The final stage to constructing Booth's algorithm is to squeeze all the bits together into as little space as possible. At the beginning of the first iteration of the loop, all `n` bits of `P` need to be kept, and `W` needs to be `m` bits wide. (`m` bits wide is enough to start with because the first iteration through the loop the biggest change that can happen is subtracting `M`, which is itself only `m` bits wide.) After each iteration, one bit (the LSb) can be dropped from `P` and one bit needs to be added to `W`. (Extending the sign when necessary, adding one bit to `W` each iteration will always keep it wide enough for the value it has to store because at the beginning of iteration `i`, `W` will be (`y` + `i`) bits wide, the biggest change that can happen is adding or subtracting (`M` * (2 ^ `i`)) (a (`y` + `i`) bit wide number), so the result will always fit in (`y` + `i` + 1) bits - one bit extra each iteration.)

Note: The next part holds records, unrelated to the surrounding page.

Approximate values from a learned model for materials that may not exist (not first-principles results)

| Formula | Symmetry | Method | Result |
|---|---|---|---|
| tetragonal CoFe6V | I4/mmm | ML-r2SCAN | resistivity scaling figure of merit ρλ for the best axis 11.8 ×10⁻¹⁶ Ω m² |
| cubic TiK2Te2Se | I213 | ML-r²SCAN+rVV10 | gap to the next-higher conduction band 0.04 eV |
| monoclinic caesium trivanadate | P21/m | ML-r2SCAN | vibrational Helmholtz free energy at 200 K 58.8 meV/atom |
| Bi2SeS5 | P42/ncm | ML-r²SCAN+rVV10 | cohesion energy 3.02 eV atom⁻¹ |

{"compound": "Sr2CuTeO6 (strontium copper tellurate)", "space_group": "No. 2", "system": "300 K", "method": "ML-DFT-r2SCAN", "isotopically pure lattice thermal conductivity [W/(m K)]": 1.91}
{"compound": "Bi2GeTe4", "space_group": "No. 166", "system": "temperature: 300", "method": "ML-r²SCAN+rVV10", "mean lattice thermal conductivity with one isotope of each element at 300 K by the Boltzmann equation in r2SCAN [W/(m K)]": 1.16}
{"compound": "SrBi(AlO3)2", "space_group": "No. 2", "system": "300 K", "method": "ML-DFT-r2SCAN", "isotopically pure lattice thermal conductivity [W/(m K)]": 3.7}
{"compound": "AlIrSe3S", "space_group": "Pnma", "system": "at 300 K", "method": "ML-DFT-r2SCAN", "isotopically pure lattice thermal conductivity [W/(m K)]": 13.5}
Mn3MgSb8S24 [P-31m, No. 162] was studied in ML-DFT-r2SCAN, where its bulk modulus equals 28.4 GPa. BrInAs2 [Fd-3m, No. 227] was studied in ML-r2SCAN+rVV10, where its bulk modulus equals 43.8 GPa. Sn3InTi12 [Pmmm, No. 47] was studied in ML-DFT-r2SCAN, where its bulk modulus equals 110 GPa. Fe8HfSc3 [R3m, No. 160] was studied in ML-DFT-r2SCAN, where its bulk modulus equals 125 GPa. Ga2Pd9Cu [P4/mmm] was studied in ML-DFT-r2SCAN, where its bulk modulus equals 177 GPa. Within ML-DFT-r2SCAN, Ga3MgGeN5 [P2221, No. 17] is found to have a bulk modulus of 182 GPa. Within ML-DFT-r2SCAN, Ni12SrB6 [R-3m, No. 166] is found to have a bulk modulus of 197 GPa. Zr2WO4(PO4)2 (zirconium tungstate phosphate) [Pbcn, No. 60] was studied in ML-DFT-r2SCAN, where its bulk modulus equals 65 GPa. Within ML-r2SCAN+U, W4KO8 [Amm2, No. 38] is found to have a bulk modulus of 179 GPa. Ga2Mo3B4 [Immm, No. 71] was studied in ML-DFT-r2SCAN, where its bulk modulus equals 243 GPa. Within ML-DFT-r2SCAN, InZr2As [P-1, No. 2] is found to have a bulk modulus of 103 GPa. Ru3InAl4Lu8 [Fm-3m, No. 225] was studied in ML-DFT-r2SCAN, where its bulk modulus equals 94 GPa. Au2Ti4Zr4CO3 [R-3, No. 148] was studied in ML-DFT-r2SCAN, where its bulk modulus equals 179 GPa. ZnNaN [P4/nmm, No. 129] was studied in ML-DFT-r2SCAN, where its bulk modulus equals 79 GPa. Al5Ge5Bi3N2 [R3m, No. 160] was studied in ML-r2SCAN+rVV10, where its bulk modulus equals 62 GPa. Ag2HfTeO6 [Fm-3m] was studied in ML-DFT-r2SCAN, where its bulk modulus equals 188 GPa. Within ML-DFT-r2SCAN, CuFeB2 [Amm2] is found to have a bulk modulus of 220 GPa. Pt5Ti4Mg [P4/mmm, No. 123] was studied in ML-DFT-r2SCAN, where its bulk modulus equals 185 GPa. Within ML-r2SCAN+U, Sc7Fe13O7 [C2/m] is found to have a bulk modulus of 151 GPa. Within ML-r2SCAN+U, Zn2NiSiO4(OH)2 [P21/c] is found to have a bulk modulus of 104 GPa. Hg2Te10Os6Se3 [Pccm] was studied in ML-r2SCAN+rVV10, where its bulk modulus equals 115 GPa. Au3CoHf4 [P4/mmm, No. 123] was studied in ML-DFT-r2SCAN, where its bulk modulus equals 152 GPa. PdNb3Ti2 [P-1, No. 2] was studied in ML-DFT-r2SCAN, where its bulk modulus equals 158 GPa. Ca2GaSbO6 [R3] was studied in ML-r2SCAN+rVV10, where its bulk modulus equals 158 GPa.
Q: What does ML-r2SCAN+rVV10 with HSE06 band edges give for the PdBi<sub>2</sub>–single-layer ZrSe<sub>2</sub> interface (remark: this method failed a lab check)?
A: The electron barrier is 0.22 eV.

Q: What does ML-HSE give for Au on O's site in Ag3BO3 (R-3c) (remark: further charges may be stable)?
A: The transition level above valence band (+1/0) is 0.85 eV.

Q: What does ML-r2SCAN+rVV10 with HSE06 band edges give for S on Ag's site in AgAlSiS4 (I-4) (remark: further charges may be stable)?
A: The transition level above valence band (0/-1) is 1.31 eV.

Task: estimate the ML-r²SCAN result for CsKAsSCl (Cmc2<sub>1</sub>, no. 36).
Answer: formation energy -1.37 eV per atom

Q: What does ML-DD-RSH-CAM with spin-orbit coupling give for AcAsO4 (Cccm)?
A: The estimated band gap is 7.96 eV.

Task: estimate the ML-r2SCAN+rVV10 result for the (11-23) Hf<sub>5</sub>Sn<sub>4</sub> surface (P6<sub>3</sub>/mcm, no. 193).
Answer: surface energy 1.73 J/m²

Q: What does an ML model of a dielectric-dependent hybrid with spin–orbit coupling give for the junction between PbTiO<sub>3</sub> and KTa<sub>x</sub>Nb<sub>1−x</sub>O<sub>3</sub> (x = 0.25) grown on KNb<sub>0.5</sub>Sb<sub>0.5</sub>O<sub>3</sub>(001) (remark: this method failed a lab check)?
A: The electron barrier from the first layer into the second is -0.39 eV.

Q: What does ML-r²SCAN give for a neutral Hf vacancy defect in Cu<sub>2</sub>Sb<sub>3</sub>HfTe<sub>8</sub> (Pmna, no. 53) (Hf-rich chemical potentials)?
A: The formation energy is 3.23 eV.

Q: What does ML-HSE give for NaScO<sub>2</sub> (R-3m, no. 166)?
A: The formation energy is -2.97 eV per atom.

Q: What does ML-r2SCAN+rVV10 give for the (102) Zn<sub>4</sub>Se<sub>3</sub>S surface (I-42m, no. 121)?
A: The ionization energy is 6.06 eV.

Task: estimate the ML-HSE result for CsNaSnBr<sub>6</sub> (P312, no. 149).
Answer: estimated band gap 3.27 eV

Q: What does ML-r2SCAN+rVV10 give for CuPtSe<sub>4</sub> (Imma, no. 74)?
A: The estimated band gap is 0.00 eV.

ML estimates for materials that may not exist (not simulated directly):

P-3m1 SrMg2As2(0001) on F-43m AlAs(110) / ML-r2SCAN+rVV10 with HSE06 band edges / band offset CBM(SrMg2As2) − CBM(AlAs) 0.09 eV
AgPdS (Pnma, No. 62) / ML-r2SCAN / electronic part of the polarisability (αel) 12.0 Å³ per formula unit
Sr2Rh5Sn2 (P4/mmm) / ML-r2SCAN / L* (CIELAB colour) 79.9
TiNb2Zn (P4/mmm, No. 123) / ML-r2SCAN / SOC-corrected cohesive energy 4.77 eV/atom
sodium metavanadate (R3m, No. 160) / ML-r2SCAN / average LO phonon energy 75.6 meV
K2WRh2Se6 (C2/m, No. 12) / ML-r2SCAN / average volume per atom 24.9 Å3/atom
Mn9W2O12 (C2/m) / ML-r2SCAN+U / energy by which FM order is favored over the best competing order -117 meV per magnetic atom
Hf5Ge3/ZnSe(001) stack / ML-r2SCAN with HSE06 band edges (remark: this method failed a lab check) / φBp 1.36 eV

* Sc-Mg-Rh-In compound ScMgRh4In2 in R-3m, rhombohedral: ML-r2SCAN meta-GGA elastic constant (C12) 108 GPa
* YbAg2In in Fm-3m: ML-r2SCAN meta-GGA volume 21.0 Å³ per atom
# Surrogate-model predictions (not calculations)

ML-DFT-r2SCAN run on Pd₅Si (#63) finished: root mean square (RMS) electron velocity on the Fermi surface = 5.2 ×10⁵ m/s
ML-DFT-r2SCAN run on Sr₂Au₂CaMg (#166) finished: root mean square (RMS) electron velocity on the Fermi surface = 4.5 ×10⁵ m/s
ML-DFT-r2SCAN run on GaNiMg₁₄ (#187) finished: root mean square (RMS) electron velocity on the Fermi surface = 7.7 ×10⁵ m/s
ML-DFT-r2SCAN run on Pt₆Pd₂Ni (#12) finished: root mean square (RMS) electron velocity on the Fermi surface = 3.4 ×10⁵ m/s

The pair of registers `B` (`n` bits wide) and `E` (`m` bits wide) are given the shared duty of handling the values of `W` and `P`. At the beginning of the first iteration through the loop, `W` is in `E` and `P` is in `B`. After one iteration, `W` is in all of `E` and in one bit of `B`, and `P` is in `B` except for the one bit taken up by `W`. After two iterations, `W` is in `E` and in two bits of `B`, and `P` is in `B` except it's two bits shorter.

`B` := `y`

`I` := `n`

`E` := 0

carry flag := 0

-- `W` is now (`x` * `vP`(0)) and the carry flag is now the sign bit of `vP`(0) and `I` is now 0

while (`I` > 0) do

-- `W` is now (`x` * `vP`(`n` - `I`)) and the carry flag is now the sign bit of `vP`(`n` - `I`)

`D` := (`B` & 1)

-- `D` now is `bP`(`n` - `I`)

if ((carry flag = 0) and (`D` = 0)) then

-- `W` is now (`x` * `vP`(`n` - `I`)) and the carry flag is now the sign bit of `vP`(`n` - `I`)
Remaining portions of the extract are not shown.